Sheinbaum had an approval rating of about 70 percent as of late January, according to the Americas Society and Council of the Americas, New York-based organisations focused on promoting cultural and political understanding and business ties in the Americas. The rating has been consistent since Sheinbaum was elected.

“It was widely known – and criticised – that President Claudia Sheinbaum’s predecessor, Andres Manuel Lopez Obrador, followed a policy of ‘hugs not bullets’,” Rubio-Marquez said.

“This is a clear U-turn to this former policy by a Morena [Lopez Obrador and Sheinbaum’s party] government and an implicit recognition that crime has to be confronted with decision and a sophisticated strategy that includes information, intelligence and cooperation with the US and coordination and training with actors at the different levels of government.”

What might happen next?

The operation that killed El Mencho could benefit Mexico in its negotiations with US President Donald Trump’s administration, which has threatened to impose tariffs or even resort to military action if Mexico does not clamp down on drug cartels.

However, experts said the operation could lead to a new wave of violence in Mexico because cartels may retaliate against security forces. Smith said the operation could result in “more public murders”.

“For the last year, the Mexican state has managed to bring down homicides. I suspect this killing will reverse that trend,” he said.

Idler agreed that El Mencho’s killing would not automatically affect volumes of narcotics trafficking.

“The underlying structure of the globally networked illicit supply chains that [Jalisco Cartel] has been involved in remains intact, and so it is unlikely that we will see any immediate change in levels of drug trafficking or other illicit economic activities,” Idler said.

It is unclear what the future holds for the Jalisco New Generation Cartel because El Mencho’s death has left a power vacuum, and it is unknown who will succeed him.
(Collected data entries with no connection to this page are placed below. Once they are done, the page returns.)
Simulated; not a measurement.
{"formula": "ThTe2I2", "space_group": "C2/m", "property": "refractive index and optical absorption", "method": {"name": "r²SCAN+rVV10 by independent particles, moved to HSE06's gap, without excitons, local fields, phonons or spin–orbit coupling", "program": "dft", "known_error": "In our tests on 54 crystals with direct gaps over 1.2 eV, it missed the refractive index measured below the gap by 3% on average, while Abbe numbers were about a quarter too high, and absorption near the edge was often only half the measured."}, "notes": ["Local fields would lower the index and the absorption most for light polarised perpendicular to its layers. In our tests on four layered semiconductors, that index less the one within the layers was 0.2 to 0.6 too high, so a large birefringence may be half the real one, and a small one many times too small or of the wrong sign. If p, d or f levels of Te and I form a band edge, spin–orbit coupling mixes them, which can brighten a weak or forbidden transition, though not one that parity forbids, and can shrink the spread between polarisations.", "The onsets share the error of HSE06's gap. In our tests on 150 semiconductors to which it gave 1 to 4 eV, HSE06 missed the measured gap by 0.3 eV on average, and was up to about 1 eV too narrow in ionic ones.", "Coordinates of k are in the reciprocal axes of the conventional cell."], "caution": "Some of these results are doubtful; see the notes after them.", "values": {"refractive_index_at_long_wavelengths": 2.58, "electronic_permittivity": 6.68, "refractive_index_at_589_nm": 3.12, "refractive_index_at_589_nm_by_polarisation": {"at 53° from c": 2.65, "along b": 2.68, "at 33° from a": 3.86}, "birefringence_at_long_wavelengths": 0.498, "birefringence_at_589_nm": 1.203, "abbe_number": null, "onset_of_direct_absorption_at_1_per_μm_eV": 2.04, "onset_above_band_gap_eV": 0.61, "onset_of_direct_absorption_at_10_per_μm_eV": 2.87, "direct_absorption_at_589_nm_per_μm": 2.1, "efficiency_of_an_ideal_solar_cell_0.5_μm_thick_by_direct_absorption_percent": 18.7}, "structure": {"cell": {"a": 7.664, "b": 14.415, "c": 7.757, "beta": 110.69}, "sites": [["Th", "4g", 0, 0.1422, 0], ["Te", "4i", 0.1324, 0, 0.3424], ["Te", "4i", 0.3439, 0, 0.1215], ["I", "8j", 0.2294, 0.2081, 0.745]], "relaxed_in": "r²SCAN+rVV10", "starting_structure": "a measured one from the Crystallography Open Database"}, "ground_state": {"method": "r²SCAN+rVV10", "program": "dft", "energy_above_hull_meV_per_atom": 0, "magnetic_order": "none"}, "notes_on_the_results": {"notes": ["Every transition is moved up by 0.44 eV, which makes the least direct gap 1.49 eV, as in HSE06. The band gap in HSE06 is 1.43 eV, and without phonons nothing is absorbed between the two.", "The transition across r²SCAN+rVV10's least direct gap, at a point near k = (0.5, 0, −0.51), is weak: its Kane energy 2|p|²/m is 0.05 eV, as a mean over polarisations. The first transition at that point whose mean Kane energy is 1 eV or more lies 1.96 eV higher.", "Direct absorption that is under 1 per μm, but can still matter in a thick piece, begins at the least direct gap of 1.49 eV.", "Some polarisation reaches 1 per μm at 1.92 eV, and at 2.54 eV all of them do, a spread of 0.62 eV.", "Up to 8 eV, the mean ε₂, smoothed, has peaks of 1.9 at 2.3 eV, 8.2 at 3.7 eV and 8.2 at 5.5 eV.", "Light of 589 nm lies above the direct gap, so the index there is the real part of a complex one, which we haven't tested and which can change fast with the wavelength. The mean index rises by 0.0613 from 656 to 486 nm, for an Abbe number of 34.7, which doesn't count, since the crystal absorbs at or near those wavelengths.", "Sunlight (AM1.5G) offers 31.5 mA/cm² above the band gap of 1.43 eV, of which a film 500 nm thick on a mirror, with no reflection at its front, absorbs 18.1. With only the radiative loss of a perfect absorber with that gap, a film's efficiency would be 18.7%.", "Spin–orbit coupling, which is left out, narrows the least direct gap by 0.14 eV, and may move the onsets by as much.", "The remaining notes are on the crystal's structure and ground state.", "At its size, the gap in r²SCAN+rVV10 is typically 20 to 40% too narrow, by our tests, and can be under half the real one."]}, "run_times": {"this_property": ["HSE06 single point with band energies (10 atoms, 36 k-points, bands at 2 k-points): 97 s on 16 vCPUs (AMD EPYC).", "r²SCAN+rVV10 single point with independent-particle optics, 2 runs (10 atoms, 48 k-points): 48 s (1 k-point for the optics, 43 empty bands) and 23 min (91 empty bands) on 4 vCPUs (AMD EPYC).", "Together these used 2.0 vCPU-hours."]}}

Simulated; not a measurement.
{"formula": "LiLaNpO5", "space_group": "C2/c", "property": "relaxed structure and formation energy", "method": {"name": "r²SCAN+U (U = 1 eV on Np)", "program": "dft", "known_error": "On 18 oxides and halides of Np and Pu in our tests, each left out of the fit of its elements' energies, it missed measured formation enthalpies by 0.04 eV per atom on average, but, partly against estimated enthalpies, it put some halides 0.05 to 0.27 too low."}, "notes": ["A learned potential took the relaxation's first steps, and DFT finished it. No distortion of lower symmetry was looked for, except any that an order of spins or orbitals brings, so the crystal may be unstable against one.", "The values with spin–orbit coupling rest on a further run, with no atom moved and the spins started along c. All the others leave it out.", "The hull is built from a list of measured and predicted phases of these elements, in the same method. Most of those were relaxed by a learned potential and then loosely by DFT, which in a few left the potential's cell as it was.", "The energies of the metals with a U, and of O₂, F₂ and Cl₂, each have a shift that is fitted to measured formation enthalpies.", "A label such as O1 counts that element's sites, in the structure's order.", "The formation energy is relative to bcc Li, double hcp La, Np's fitted energy and O₂'s fitted energy.", "Our list of phases has no other structure of this formula, so none was compared.", "The moments on neptunium are the spins alone, without the orbital moment, which opposes the spin and is usually as large or larger. The real moments on neptunium, and their order, may be quite different, or they may vanish.", "Neptunium has no stable isotope, so this crystal is radioactive.", "The formation energy isn't corrected for spin–orbit coupling.", "In our tests on NpO₂ and PuO₂, the gap in r²SCAN+U was 0.9 to 1.4 eV too narrow (against the measured gaps in McCleskey et al., J. Appl. Phys. 113, 013515, 2013).", "With spin–orbit coupling a gap in r²SCAN+U is usually too narrow, so it needn't be nearer the real one than the gap without.", "r²SCAN+U can choose the wrong magnetic order, or give one to a crystal that really has none."], "caution": "Some of these results are doubtful; see the notes after them.", "values": {"formation_energy_eV_per_atom": -3.135, "energy_above_hull_meV_per_atom": 42, "band_gap_eV": 2.51, "gap_is_direct": true, "least_direct_gap_eV": 2.51, "density_g_per_cm3": 6.53, "volume_Å3_per_atom": 14.72, "magnetic_order": "antiferromagnetic", "kind_of_order_is_decided_in_this_method": true, "net_moment_μB_per_formula_unit": 0.0, "band_gap_with_spin_orbit_eV": 2.12, "dimensions_of_bonding": 3, "is_polar": false, "nearest_neighbours_Å": {"Li–O": 1.97, "Np–O": 1.98, "La–O": 2.35}, "neighbours": {"Li": "4 O at 1.97 Å [LiO₄ tetrahedron, angles 92 to 118°]", "La": "7 O (5 at 2.35 to 2.50 and 2 at 2.82 Å)", "Np": "6 O (2 at 1.98, 2 at 2.06 and 2 at 2.13 Å) [NpO₆ octahedron, angles 82 to 98°]", "O1": "2 Np at 2.13 Å (136° apart) and 1 La at 2.35 Å", "O2": "1 Li at 1.97 Å, 1 Np at 1.98 Å and 1 La at 2.47 Å", "O3": "1 Li at 1.97 Å, 1 Np at 2.06 Å and 2 La at 2.50 and 2.82 Å"}, "shortest_distances_of_other_pairs_Å": {"Li–La": 3.38, "La–Np": 3.56, "Li–Np": 3.57, "Np–Np": 3.95}, "lowest_mixture_of_other_formulas": [{"formula": "La2NpO6", "space_group": "Cc", "share_of_atoms": 0.562, "formation_energy_eV_per_atom": -3.526, "structure_is_by_analogy": true}, {"formula": "Li2NpO4", "space_group": "Pnma", "share_of_atoms": 0.438, "formation_energy_eV_per_atom": -2.728, "structure_is_by_analogy": true}], "energy_above_that_mixture_meV_per_atom": 42}, "structure": {"cell": {"a": 6.884, "b": 9.516, "c": 8.05, "beta": 116.66}, "sites": [["Li", "4e", 0, 0.0629, 0.25], ["La", "4e", 0, 0.4182, 0.25], ["Np", "4c", 0.25, 0.25, 0], ["O", "4e", 0, 0.6657, 0.25], ["O", "8f", 0.0298, 0.2063, 0.0866], ["O", "8f", 0.2425, 0.4496, 0.0962]], "relaxed_in": "r²SCAN+U (U = 1 eV on Np)", "before_relaxation": {"source": "a calculated one from the Alexandria database", "space_group": "C2/c", "cell": {"a": 7.08, "b": 9.547, "c": 7.996, "beta": 115.81}, "sites": [["Li", "4e", 0, 0.0618, 0.25], ["La", "4e", 0, 0.4239, 0.25], ["Np", "4c", 0.25, 0.25, 0], ["O", "4e", 0, 0.6719, 0.25], ["O", "8f", 0.0421, 0.2097, 0.0967], ["O", "8f", 0.2385, 0.4538, 0.0886]]}}, "notes_on_the_results": {"notes": ["Through its 4 O, Li shares an edge with 1 La, and corners with 4 La and 4 Np. Through its 7 O, La shares edges with 1 Li, 2 La and 4 Np, and corners with 4 Li. Through its 6 O, Np shares edges with 4 La, and corners with 4 Li and 2 Np (Np–O–Np 136°).", "Occupations of the f shells' natural orbitals, out of 1 for each spin, with U = 1 eV on Np: Np, majority 0.99, 0.45, 0.38, 0.27, 0.15, 0.14, 0.10 and minority 0.35, 0.28, 0.20, 0.14, 0.13, 0.09, 0.00. These 5f orbitals are found without spin–orbit coupling, which would mix them, so the real states are combinations of them.", "The electrons with a U may settle in several states, and this is the lowest that a search found in this cell.", "The band gap is direct, at the zone-boundary point k = (0, 1, 0). The conduction bands are as low at the zone-boundary point k = (0.5, 0.5, −0.5), to within 0.01 eV. Here k is in the reciprocal axes of the conventional cell."]}, "run_times": {"relaxation_and_ground_state": ["The learned potential PET-OMat, first guess at the structure, which DFT may not use (16 atoms): 7 s on 4 vCPUs (AMD EPYC).", "r²SCAN+U single point, 8 runs (16 atoms): from 20 s (45 k-points, light settings) to 88 s (45 k-points, spin-polarised) on 4 vCPUs (Intel Xeon), summing to 6.1 min.", "r²SCAN+U single point, 10 runs (spin-polarised): from 18 s (32 atoms, 24 k-points, light settings) to 64 s (16 atoms, 180 k-points) on 16 vCPUs, summing to 5.7 min.", "r²SCAN+U search for the lowest filling of the orbitals, 2 runs (16 atoms, 12 k-points, spin-polarised, light settings): 27 to 29 s each on 4 vCPUs (Intel Xeon).", "r²SCAN+U relaxation (16 atoms, 45 k-points, spin-polarised, 14 steps): 3.2 min on 16 vCPUs (Intel Xeon).", "r²SCAN+U single point with band energies, 4 runs (16 atoms, spin-polarised): from 21 s (30 k-points, bands at 16 k-points) to 2.4 min (180 k-points, bands at 188 k-points) on 16 vCPUs (Intel Xeon), summing to 4.7 min.", "r²SCAN+U+SOC single point with band energies, 2 runs (16 atoms, 30 k-points): 1.7 min (bands at 16 k-points) and 7.0 min (with a search for the band edges over many further k-points) on 16 vCPUs (Intel Xeon).", "Together these used 6.4 vCPU-hours."]}}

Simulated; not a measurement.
{"formula": "BaCoGe", "space_group": "Cmme", "property": "one free layer's structure and bands, and the energy to peel it off the crystal", "method": {"name": "r²SCAN+rVV10", "program": "dft", "known_error": "Layers with moments or a Hubbard U are all but untested against measurement, and in our tests of r²SCAN+rVV10 on others its exfoliation energies lay within the wide scatter of measurements for three crystals and 35% under the one measurement for a fourth, and of gapless layers only graphene has been compared, whose work function it put 0.3 eV too low."}, "notes": ["The layer's values leave out spin–orbit coupling.", "The free layer keeps the order of spins that it has within the crystal, and no other was tried.", "r²SCAN can give a metal moments that the real one lacks, so the layer's may be false, and so may the bands that it has with them.", "The layer was relaxed with about 14 Å of vacuum between its images, keeping its symmetry, and wasn't tested for distortions or unstable vibrations. Its cell is converged to about 0.3% by its stress, with any steps made between relaxations in fixed cells.", "The space group and the ground state are the bulk crystal's, as are the sizes of the errors in the later notes, though their warnings about the method hold for the layer too.", "The remaining notes are on the crystal's structure and ground state.", "r²SCAN puts the magnetic metals Cr, Fe and Co too low in energy beside many of their compounds, so one that has been made can seem unstable, most of all where that element is among its competing phases.", "r²SCAN+rVV10 can give a metal moments that are too large, or that the real one lacks, and can choose the wrong order."], "caution": "Some of these results are doubtful; see the notes after them.", "values": {"exfoliation_energy_meV_per_Å2": 40.9, "exfoliation_energy_meV_per_atom": 115, "layer_band_gap_eV": 0.0, "layer_states_at_fermi_level_per_eV_per_atom": 1.06, "layer_work_function_eV": 2.61, "layer_magnetic_order": "antiferromagnetic", "layer_thickness_between_outermost_nuclei_Å": 5.44, "layer_strain_when_freed_percent": {"least": 0.2, "greatest": 0.8}, "layer_spacing_in_the_crystal_Å": 9.85, "shortest_contact_between_layers_Å": 5.1}, "structure": {"free_layer": {"layer_group_in_its_standard_setting": "cmme", "cell": {"a": 5.8, "b": 5.889, "gamma": 90.0}, "columns": ["element", "x", "y", "height_Å", "moment_within_its_sphere_μB"], "atoms": [["Ba", 0.0, 0.25, -2.719, 0.0], ["Ba", 0.5, 0.75, -2.719, 0.0], ["Ba", 0.0, 0.75, 2.719, 0.0], ["Ba", 0.5, 0.25, 2.719, 0.0], ["Co", 0.25, 0.0, 0.0, -1.5], ["Co", 0.25, 0.5, 0.0, 1.5], ["Co", 0.75, 0.0, 0.0, -1.5], ["Co", 0.75, 0.5, 0.0, 1.5], ["Ge", 0.0, 0.75, -1.197, 0.0], ["Ge", 0.5, 0.25, -1.197, 0.0], ["Ge", 0.0, 0.25, 1.197, 0.0], ["Ge", 0.5, 0.75, 1.197, 0.0]], "relaxed_in": "r²SCAN+rVV10"}, "bulk_crystal": {"cell": {"a": 5.756, "b": 5.877, "c": 9.847}, "sites": [["Ba", "4g", 0, 0.25, 0.2863], ["Co", "4a", 0.25, 0, 0], ["Ge", "4g", 0, 0.25, 0.8804]], "relaxed_in": "r²SCAN+rVV10", "starting_structure": "a calculated one from the Alexandria database"}}, "ground_state": {"method": "r²SCAN+rVV10", "program": "dft", "energy_above_hull_meV_per_atom": 138, "magnetic_order": "antiferromagnetic"}, "notes_on_the_results": {"notes": ["Those differ slightly, which adds to the error of any difference between the runs, and can by itself fail a check.", "The cell given is the layer's magnetic one, with 2 times the area of its chemical cell.", "The shortest contact between the crystal's layers is Ba–Ba, which may be partly a chemical bond, unlike those in the van der Waals crystals of our tests.", "The remaining notes are on the crystal's structure and ground state.", "The crystal's relaxation began in space group Cmcm with 6 atoms in the primitive cell, and didn't keep that symmetry."]}, "run_times": {"this_property": ["r²SCAN+rVV10 single point, 3 runs (12 atoms, 700 k-points, spin-polarised): 1.8 to 2.0 min each on 16 vCPUs (AMD EPYC), summing to 5.8 min.", "r²SCAN+rVV10 single point, 2 runs (12 atoms, 100 k-points, spin-polarised, cell with vacuum): 2.2 to 2.7 min each on 16 vCPUs (AMD EPYC).", "r²SCAN+rVV10 relaxation in a fixed cell, 4 runs (12 atoms, 100 k-points, spin-polarised, cell with vacuum): from 3.7 min (3 steps) to 8.2 min (4 steps) on 16 vCPUs, summing to 23 min.", "r²SCAN+rVV10 single point with band energies (12 atoms, 100 k-points, bands at 96 k-points, spin-polarised, cell with vacuum): 2.5 min on 16 vCPUs (AMD EPYC).", "Together these used 9.8 vCPU-hours."]}}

“The fight against criminal actors is not only about getting rid of leaders and bringing them to justice,” Rubio-Marquez said. “It implies a complex strategy that includes prevention, the combat of powerful arms used by cartels, the disarticulation of their multi-layered networks, security and protection for citizens, and effective policies towards social inclusion and social cohesion, economic development.”